**Exercise brief**
List the three usual dimensions for research contributions that the review comment below names.

**Document passage**

Review Comment:
This manuscript was submitted as 'full paper' and should be reviewed along the usual dimensions for research contributions which include (1) originality, (2) significance of the results, and (3) quality of writing.
The paper is original and presents significant results. The quality of writing could be improved, so I suggest acceptance with minor (editorial, non scientific) revision. A detailed review is given below.
The paper presents a method and a set of associated tools for transforming archival data expressed in ISAD(G) and ISAAR(CPF) into equivalent data expressed in the CIDOC-CRM, to the end of making the original data interoperable with a larger set of applications. This objective is very important because archives are fundamental information sources for knowing our past and better understanding our present. Making them more interoperable is therefore paramount, and a CIDOC CRM is an ideal choice since it is a well-known and largely used standard in the Cultural Heritage domain. The method and the tools presented in the paper succeed in realizing this objective, facing and solving several conceptual and technical problems, therefore I recommend acceptance.
On the other hand, the paper may prove difficult to read for the non-initiated, therefore I also recommend some revisions to the presentation, detailed below section by section.
Section 1 clearly sets the context, the objectives and the achievements of the paper.
Section 2 provides a detailed and well-argued state of the art.
Section 3 would benefit from some modification.

**The data**
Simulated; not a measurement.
{"formula": "Ni4IrPd3", "space_group": "I4/mmm", "property": "orbital make-up of the electronic states", "method": {"name": "r²SCAN, with Löwdin's projections of the states", "program": "our DFT code", "known_error": "In our tests on 61 crystals, our DFT code and VASP agreed within 0.05 eV on a centre and 1 point on a share nine times in ten, but another choice of orbitals often changes a share by 10 to 60% of itself, and typically moves a centre by 0.1 eV, or by 0.3 for an early metal's d and 0.7 for a metal's p."}, "notes": ["Our DFT code projects the states on free atoms' orbitals, made orthogonal by Löwdin's method, and our own script averages over energy, so counts and shares are approximate.", "A shell's centre is the mean energy of the middle 80% of its filled states, over all its element's atoms, and its marks are the means around their 10% and 90% points. Its count includes its share of the bonds, so a formally empty shell has one too.", "Energies are from the Fermi level, and states are counted down to −12 eV. A shell may have gaps between its marks, so its centre is a mean and needn't be a level. Weight in a distant band can pull a mark far out, and the centre too.", "Densities of states are of both spins, and are converged to about 5%, except beside narrow peaks and in dips. Those at the Fermi level are averaged over about 0.1 eV, so beside a steep edge they take in its tail.", "The rest of the states lies in shells that aren't named, such as most elements' outer s, or in no orbital, as between the atoms. Most metals' empty p shells aren't projected on, so their neighbours' counts and shares take in part of that weight.", "These states are calculated without spin–orbit coupling, which would split Ir 5d.", "The remaining notes are on the crystal's structure and ground state.", "The magnetic orders were compared without spin–orbit coupling, which is strong on Ir, and can change which is lowest.", "r²SCAN can give a metal moments that are too large, or that the real one lacks, and can choose the wrong order."], "values": {"filled_shells": {"Ni 3d": {"electrons_per_atom": 8.7, "centre_eV": -2.09, "lower_mark_eV": -4.3, "upper_mark_eV": -0.6}, "Ir 5d": {"electrons_per_atom": 8.0, "centre_eV": -3.23, "lower_mark_eV": -5.6, "upper_mark_eV": -0.7}, "Pd 4d": {"electrons_per_atom": 9.3, "centre_eV": -3.34, "lower_mark_eV": -5.4, "upper_mark_eV": -1.1}}, "states_at_the_fermi_level_per_eV_per_atom": 0.92, "mean_states_per_eV_per_atom_in_ranges_from_the_fermi_level": {"−1.5 to 0 eV": 1.7, "−0.3 to 0 eV": 1.04, "0 to 0.3 eV": 0.9, "0 to 1.5 eV": 0.66}, "shares_at_the_fermi_level_percent": {"Ni 3d": 60, "Pd 4d": 16, "Ir 5d": 13, "the rest": 11}, "states_at_the_fermi_level_per_eV_per_atom_of_its_element": {"Ni 3d": 1.11, "Ir 5d": 0.94, "Pd 4d": 0.39}}, "structure": {"cell": {"a": 3.824, "c": 14.068}, "sites": [["Ni", "8g", 0, 0.5, 0.1223], ["Ir", "2a", 0, 0, 0], ["Pd", "2b", 0, 0, 0.5], ["Pd", "4e", 0, 0, 0.2521]], "relaxed_in": "r²SCAN", "starting_structure": "a calculated one from the Alexandria database"}, "ground_state": {"method": "r²SCAN", "program": "our DFT code", "energy_above_hull_meV_per_atom": 72, "magnetic_order": "ferromagnetic"}, "notes_on_the_results": {"notes": ["Within 1.5 eV of the Fermi level the density of states, per eV and atom and averaged over about 0.1 eV, is highest (2.60) at −1.30 eV. Within 1.5 eV of the Fermi level it is lowest (0.22) at +1.40 eV."]}, "run_times": {"this_property": ["Our DFT code, r²SCAN single point with density of states (8 atoms, 10×10×10 k-mesh, 18×18×18 k-mesh for the density of states, spin-polarised): 57 s on 16 vCPUs (AMD EPYC)."]}}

**Solution to the exercise**
- originality
- significance of the results
- quality of writing